It is fairly well known that Thomas Jefferson was not a Christian. He was probably a deist, but he was definitely a skeptic, who advocated rigorous examination of the evidence for one's beliefs. He was also an admirer of Jesus Christ, but he found the Christ of the New Testament gospels to be unbelievable, a victim of mythmakers who distorted what Jefferson thought to be the prophet's actual philosophy with fantastic tales of miracles and divine fanfare.
So, one day, he sat down and edited out all the things he thought invented after the fact, in an attempt to reveal the natural history of the sage, Jesus Christ. Here is his finished product. I find it to be still quite interesting and often profound, but not nearly as compelling without the mythological elements. But then, my reaction is probably a vestigial holdover from a fervent Christian upbringing. I wonder how those not inculcated as children into the Christian mythos react to it?
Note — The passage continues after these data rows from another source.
First-principles data

PET-OMAD-S (machine-learned potential) run on Al2In3ScN6 [P3m1, trigonal], uniaxial [0001] strain of +3% finished: ΔE vs. the undeformed cell = 8.179 meV atom⁻¹, stress along the uniaxial loading direction (positive for tension) = 6.547 GPa
DFT (PBEsol) run on α-NaS, (0001)-plane biaxial strain: +2.4%, cell clamped out of plane finished: direction-averaged hole mass mh (harmonic mean) = 1.081 mₑ
DFT (PBEsol) run on MnMoP2 [P-3m1, trigonal], lattice parameters set to CrMnP2 values finished: DOS within ~0.2 eV of EF = 0.450 states/eV per atom, mean Fermi velocity ⟨vF⟩ = 3.930 10⁵ m/s, degree of spin polarisation around EF = -5.89 %, maximum local spin moment = 1.286 μB
TPSS run on BiCuSe2 [R-3m, rhombohedral] (remark: doubtful: the gap is so narrow that the bands may be crossed or inverted) finished: computed band gap = 0.02 eV
PET-OMat-S (machine-learned potential) run on Mo5W3N8 [C2/m, monoclinic], uniaxial [001] strain of +2% finished: mean atomic volume = 10.2 Å³ per atom
DFT (PBEsol) run on GaAl3N4 [P-43m], +5.4% shear strain between [001] and [110] finished: lowest Γ-point phonon frequency excluding acoustic modes (imaginary reported as negative) = 240.1 cm^-1
EAM (force field) run on Pd2Pt3 [I4/mmm] finished: elastic stiffness coefficient c44 = 80.78 GPa
PET-OMat-S (machine-learned potential) run on In3As2Sb [P3m1, trigonal], uniaxial [11-20] strain of -0.75% finished: mean atomic volume = 31.8 Å³ per atom
PBE+D3(BJ) run on Se [P3_121, trigonal] finished: lattice constant a = 4.057 Å, cell parameter along the c axis = 5.131 Å, calculated density = 5.378 g/cm^3, average nearest-neighbor distance = 2.442 Å, shortest Se–neighbor distance in the first coordination shell = 2.442 Å, maximum first-shell bond length around selenium = 2.442 Å [experimental value: a = 4.366, c = 4.954 Å (γ, A8, 298 K), density = 4.8 g/cm³ (hexagonal, 300 K)]
DFT (PBE) run on VCrSe2 [C2/m] finished: total magnetic moment per atom = 0.00 Bohr magnetons per atom
DFT (PBE) run on MoWS4, two-dimensional crystal, uniaxial strain of +1.5% parallel to the shortest primitive vector, no Poisson relaxation finished: ionization potential = 5.78 eV
GFN1-xTB (tight binding) run on SiSn [C2/c, monoclinic] (remark: without LO-TO splitting) finished: highest-frequency Γ mode without LO–TO splitting = 517 cm^-1
DFT (LDA) run on Sn2Pb2S3Se [R3m, rhombohedral] finished: compression modulus = 62 GPa
PBE+U run on FeCrO3 [R-3, rhombohedral] finished: lattice constant a = 5.097 Å, cell parameter along the c axis = 13.81 Å
HSE06@PBE run on BiBaO2Br [I4mm, tetragonal], uniaxial [110] strain of +1% finished: computed minimum direct energy gap = 3.682 eV
DFT (PBE) run on Cd6S3Se2Te [P31m, trigonal], uniaxial [1-100] strain of +3%, laterally clamped finished: average nearest-neighbor distance = 2.635 Å, shortest Cd–neighbor distance in the first coordination shell = 2.589 Å, maximum first-shell bond length around cadmium = 2.865 Å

One thing is for certain, though. In the current political climate, we would definitely not be raising rapturous monuments (it is my favorite) in the nation's capitol to a man who figuratively chopped up the bible in such a way. Could you imagine if President Obama, in an effort to hone, say, St. Paul's message, had, in his student days, edited the epistles down to their bare philosophical bones? (Actually, I could see him doing this, simply as an exercise in intellectual rigor.) Well, he would certainly not be the president today, and probably not even a senator any longer. Such is the mob fervor gripping the populace.